First, there was the Mars Rover, made famous by its spectacular landing on the Red Planet on August 6, 2012. Now, climate science has its own robot, only this one is designed to probe the surface of Greenland. 

Starting Friday, NASA plans to test the remote control robot, nicknamed GROVER, to study the layers of snow and ice that comprise the massive Greenland ice sheet. The robot, whose name stands for both the Greenland Rover and Goddard Remotely Operated Vehicle for Exploration and Research, carries a ground-penetrating radar that will be used to study how snow is accumulating on the Greenland ice pack, providing insight into the ice sheet's mass balance.

A prototype of GROVER, minus its solar panels, was tested in January 2012 at a ski resort in Idaho. The laptop in the picture is for testing purposes only and is not mounted on the final prototype.
Credit: Gabriel Trisca, Boise State University.
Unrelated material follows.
Ag<sub>2</sub>FBr (Amm2, #38) (at a pressure of 8 GPa) was studied in AM05, where its density of states within about 0.2 eV of the Fermi energy equals 0.047 states/eV per atom.
Within r2SCAN, Mn<sub>3</sub>InC (Pm-3m, #221) is found to have a net magnetization of 1.74 μ_B/atom.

The Greenland ice sheet has been losing ice at an increasing rate in recent years, thereby contributing to sea level rise. Greenland is the world's largest island, and it holds 680,000 cubic miles of ice. If all of this ice were to melt — which won't happen anytime soon — the oceans would rise by more than 20 feet. Uncertainties about how the ice sheets of Greenland and Antarctica are responding to the warming climate have limited scientists’ confidence in projections of future sea level rise. Current estimates show that the global average sea level is likely to rise by up to 3 feet by 2100, which would cause significant flooding problems for coastal cities, particularly during severe storm events.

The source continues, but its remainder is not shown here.